**Instructions to follow:** According to the message on machine translation below, at which university was the workshop held in the summer of 1999?

Re: Machine translation, Uzbek & Klingon from tschibasch on 2003-07-31 (OSO Yahoo! Group Messages)

From: tschibasch <tschibasch_at_yahoo.com_at_hypermail.org>
Date: Thu, 31 Jul 2003 21:17:04 -0000

Interesting piece.

One thing: They make it sound like Klingon is so foreign, that if that
could be translated, then there is hope for other languages.

Klingon does sound strange, certainly, but the grammar is similar to
many languages on Earth. In other words, the phonetic content is
weird, but that's it. In terms of grammar, it is not 'harder' than
many others.

A language like Finnish is much harder, in terms of grammar. All those
case endings! When constructing a sentence, you need to keep more
things on track. But when spoken, Finnish does not 'sound' so foreign
or difficult.

John

--- In OliveStarlightOrchestra_at_yahoogroups.com, "dne44" <dne_at_d...> wrote:
> Jean forwarded me this article, which I think will find interested
> readers here:
>
> From Uzbek to Klingon, the Machine Cracks the Code
>
> July 31, 2003
> By CHRISTOPHER JOHN FARAH
>
>
>
>
>
>
> IN the summer of 1999, at a workshop on statistical machine
> translation at Johns Hopkins University, Kevin Knight
> passed out a copy of an advertisement to each member of the
> research team he was leading. In the center of the ad was a
> picture of a yellowed, frayed parchment covered in Japanese
> characters. "To most people, this looks like a secret
> code," the ad announced. "Codes are meant to be broken."
>
> The ad was for a product yet to be created called the
> Decoder. "Pour in a new bunch of text," said the ad's text,
> alongside a picture of a software box. "We think you'll be
> surprised."
>
> The Decoder was meant to be a motivational tool. At the
> time, the field of statistical machine translation was all
> but dead. In the four years that have passed since that
> workshop, Dr. Knight, the head of machine translation
> research at the University of Southern California's
> Information Sciences Institute, is amazed by just how
> prophetic the ad has proved. "Here we are," he said. "It's
> no joke anymore."

**Provided material:**

Computed values

| Formula | Space group | Case | Method | Remark | Result |
|---|---|---|---|---|---|
| a-InGaZnO (In:Ga:Zn = 2:1:2) with one O atom replaced by F | - | - | r2SCAN | a learned potential made the glass; not checked against measurements; some sites trap no further electrons; some of its traps are shallow in r2SCAN, and may ionise in a larger cell | spread (1σ) of the +1/-1 defect transition level over sites 0.26 eV |
| amorphous SiN:H network in which H makes up 20% of the atoms (Si44N62H26 cell) | - | one NO molecule, at one cell's lowest site, centred 1.69 Å from the nearest atom of the undisturbed glass, closest contact N to N 2.11 Å | r2SCAN on r2SCAN+rVV10 geometries | not checked against measurements; the glass is a bond-switching model; the search can miss sites where the gas takes an electron or reacts | solution energy E_sol (gas-phase reference, negative = bound) 0.39 eV |
| MoO2Cl2 + SiH4 → MoO2(SiH3)Cl + HCl (silylation, gas phase) | - | - | transition-state theory with Eckart tunneling on PBE0-D3(BJ)//ωB97X-D3(BJ) | not checked against measurements | log₁₀ of the second-order rate constant (cm³ molecule⁻¹ s⁻¹) in the infinite-pressure limit at 100 °C -33.5; log₁₀ of the second-order rate constant (cm³ molecule⁻¹ s⁻¹) in the infinite-pressure limit at 200 °C -29.1; log₁₀ of the second-order rate constant (cm³ molecule⁻¹ s⁻¹) in the infinite-pressure limit at 300 °C -26.1; log₁₀ of the second-order rate constant (cm³ molecule⁻¹ s⁻¹) in the infinite-pressure limit at 400 °C -24.0 |
| 2H-aluminium nitride | - | Si-on-N substitution, charge -1, atom: N with 4 Al at 1.85 to 1.90 Å, 3.2 Å from the defect | r2SCAN | - | ground-state Bader charge of N -2.40 e; N Bader charge variation ΔQ with respect to the perfect lattice 0.00 e |
| gaseous CuC5F3H9O5P in the saturated vapor over solid Cu4(C3H9O3P)4(O2CCF3)4 (C3H9O3P has SMILES COP(OC)OC) | - | molecular crystal, space group P-1, 2 formula units per primitive cell, an ordered model of a disordered crystal | PBE0-D4//rev-vdW-DF2 | the same calculation in rev-vdW-DF2 missed its lab check on differences between like compounds; melting and decomposition are ignored; this method overstates metal-organics' vapor pressures, on average over tenfold; a very soft mode may overstate the entropy and pressure | molar fraction at a saturation vapour pressure of 1 Torr 0.99 |
| clean Ru(0001) | - | band of the Hf-Cl stretch of Cl bonded to Hf (one mode per cell) at the reacting site after the step HfCl4 → HfCl3* + Cl*, 1.0 nm² cell | PBEsol | not checked against measurements; the product may have lower forms | absolute IR intensity A per cell (E-field perpendicular to the surface) 21 km/mol |
| La- and Ta-codoped o-HfO2 (Pca2₁), La at 3.12% and Ta at 3.12% of the cation sublattice | - | stress-free, one quasi-random Hf30LaTaO64 cell | r2SCAN+rVV10 | not checked against measurements | Hill bulk modulus, B_H 221 GPa; Hill-averaged shear modulus 116 GPa |
| α-aluminum(III) oxide | R-3c | Ga-on-Al substitution, charge -2, Ga relaxed off the site, no free-carrier scattering, 1e20 defects/cm³, averaged over directions | PBEsol (partly with r2SCAN force constants) + T-matrix and Boltzmann transport | the same calculation in r2SCAN missed its lab check on dopants that give free carriers; the defect's scattering is probably a little low; may not be converged in the phonon mesh | phonon thermal conductivity at 300 K with mean free paths limited to 20 nm by boundary scattering 9.77 W/(m K); phonon thermal conductivity at 300 K with mean free paths limited to 100 nm by boundary scattering 14.7 W/(m K); phonon thermal conductivity at 300 K with mean free paths limited to 1000 nm by boundary scattering 20.7 W/(m K) |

HSE06 predicts that monoclinic Zn3SbI2Cl (Pm) has an assured electron complexity factor (HSE06) of 1, an assured conduction-band density of states effective mass at the HSE06 level of 0.25 m_0, a smallest HSE06 direct gap between the first and second conduction bands near the band edge (up to 5 eV) of 0.44 eV and a HSE06 mean effective mass m* of the heavier charge carrier of 0.335 m_0.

DFT results

[r2SCAN] Ti2Rh3Ir3 (Pmmm, No. 47), iridium-193 Mössbauer spectra: mean IS (vs. metallic Ir) = 1.01 mm/s
[r2SCAN] Co2NiIr2 (P-1, No. 2), iridium-193 Mössbauer spectra: mean IS (vs. metallic Ir) = 0.67 mm/s
[r2SCAN] ZrNbIr6 (P4/mmm, No. 123), iridium-193 Mössbauer spectra: mean IS (vs. metallic Ir) = 0.60 mm/s
[r2SCAN] Ir3Zn2 (R-3m, No. 166), iridium-193 Mössbauer spectra: mean IS (vs. metallic Ir) = -0.19 mm/s
[r2SCAN] LaIr2SnAs (P4/nmm), 193Ir Mössbauer spectrum: mean IS (vs. metallic Ir) = -0.32 mm/s
[r2SCAN] Y5Ir4In (P4/mmm, No. 123), iridium-193 Mössbauer spectra: mean IS (vs. metallic Ir) = 1.42 mm/s
[r2SCAN] Sr2TaIr4Ge3 (P-4m2, No. 115), iridium-193 Mössbauer spectra: mean IS (vs. metallic Ir) = 0.45 mm/s
[r2SCAN] NiIr4 (R-3m), 193Ir Mössbauer spectrum: mean IS (vs. metallic Ir) = 0.22 mm/s
[r2SCAN] Y2Rh3Ir3B4 (P2/m, No. 10), iridium-193 Mössbauer spectra: mean IS (vs. metallic Ir) = 0.23 mm/s
[r2SCAN] La2Ir3AuSi4 (P-4m2, No. 115), iridium-193 Mössbauer spectra: mean IS (vs. metallic Ir) = 0.70 mm/s
[r2SCAN] ZrTa4Ir5 (P4/mmm, No. 123), iridium-193 Mössbauer spectra: mean IS (vs. metallic Ir) = 0.96 mm/s
[r2SCAN] MoCrIr2 (Pmm2), 193Ir Mössbauer spectrum: mean IS (vs. metallic Ir) = 1.10 mm/s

DFT results

Task: estimate the r2SCAN result for LaNiTeO6 (space group C2).
Answer: calculated band gap 0.78 eV

Q: What does r2SCAN give for Tm$_2$NpO$_6$ (space group P4$_2$/mnm) (remark: 4f levels left out)?
A: The calculated band gap is 2.09 eV.

Task: estimate the G0W0 with spin-orbit coupling result for ZnRe$_2$O$_8$ (space group P-3m1).
Answer: calculated band gap 6.79 eV

Task: estimate the HSE06 result for Mg$_2$AlSbN$_4$ (space group Pmn2$_1$).
Answer: calculated band gap 3.15 eV

Task: estimate the r2SCANh result for CsBiMgSe$_3$ (space group Cmcm).
Answer: calculated band gap 1.70 eV

Q: What does HSE06 give for ZnAl$_2$Te$_4$ (space group I-4)?
A: The calculated band gap is 2.53 eV.

Task: estimate the HSE06 result for Cd$_4$Se$_3$S (space group Pmn2$_1$).
Answer: calculated band gap 1.72 eV

Q: What does HSE06 give for SrAu2GeSe4 (space group I222)?
A: The calculated band gap is 1.14 eV.

Task: estimate the DD-r2SCANH result for Ca$_4$SiN$_4$ (space group P2$_1$/c).
Answer: calculated band gap 3.01 eV

Task: estimate the HSE06 result for BaCaTi$_2$O$_6$ (space group Pmm2).
Answer: calculated band gap 3.55 eV

Q: What does HSE06 give for Cs$_3$CaEu$_4$Mo$_8$O$_{32}$ (space group P1)?
A: The calculated band gap is 0.00 eV.

Task: estimate the HSE06 result for Ba$_2$Ho(BO$_3$)$_2$Cl (space group P2$_1$/m) (remark: 4f levels left out).
Answer: calculated band gap 5.87 eV

Task: estimate the HSE06 result for Ba$_3$Ta$_2$O$_8$ (space group I4$_1$/a).
Answer: calculated band gap 5.49 eV

Q: What does HSE06 give for Sr$_3$AlAs$_3$ (space group Cmce)?
A: The calculated band gap is 1.59 eV.

Task: estimate the HSE06 result for Bi$_4$HgSe$_7$ (space group C2/m).
Answer: calculated band gap 1.05 eV

Task: estimate the r2SCAN result for Sc$_2$AgTe (space group Cmcm).
Answer: calculated band gap 0.00 eV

At the r²SCAN level, CuZn₅Ga (C2/c) shows a calculated band-gap energy of 0.0 eV.
At the r²SCAN level, Zr₄PdC₂ (Cmcm) shows a calculated band-gap energy of 0.0 eV.
According to HSE06, BaLaCuSeS₂ (Cmcm) has a calculated band-gap energy of 2.2 eV.
According to HSE06, AuCl2 (P-1) has a calculated band-gap energy of 1.4 eV.
At the r2SCAN+U level, CrTaF6 (Fm-3m) shows a calculated band-gap energy of 0.2 eV.
At the HSE06 level, LiAl₅S₈ (F4̄3m) shows a calculated band-gap energy of 3.1 eV.
According to HSE06, C17H16O2 (P21) has a calculated band-gap energy of 3.9 eV.
At the r2SCAN+rVV10 level, Cs₃Br₂F (Cmcm) shows a calculated band-gap energy of 4.4 eV.
According to r²SCAN, Nb₃Rh₃Ir₂ (Pmmm) has a calculated band-gap energy of 0.0 eV.
According to HSE06, KCoVS₃ (P2₁/m) has a calculated band-gap energy of 1.2 eV.
According to r²SCAN, CrCu₅Ga₂ (P4/mmm) has a calculated band-gap energy of 0.0 eV.
According to HSE06, Ca₄Cu₅O₁₀ (Cmme) has a calculated band-gap energy of 1.8 eV.
At the r²SCAN level, CaLa₃Ge₂ (Pmc2₁) shows a calculated band-gap energy of 0.0 eV.
According to HSE06, RbAlTe2 (I4/mcm) has a calculated band-gap energy of 2.6 eV.
At the r²SCAN level, Ra₂SrV₂O₈ (R3m) shows a calculated band-gap energy of 4.2 eV.
According to r²SCAN, Co₂Ta₁₁Se₈ (Pnnm) has a calculated band-gap energy of 0.0 eV.
According to r²SCAN, Y₂Sc₂C₂N (C2/m) has a calculated band-gap energy of 0.0 eV.
According to HSE06, Li₂FeO₂ (C2/m) has a calculated band-gap energy of 3.3 eV.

**Response:** Johns Hopkins University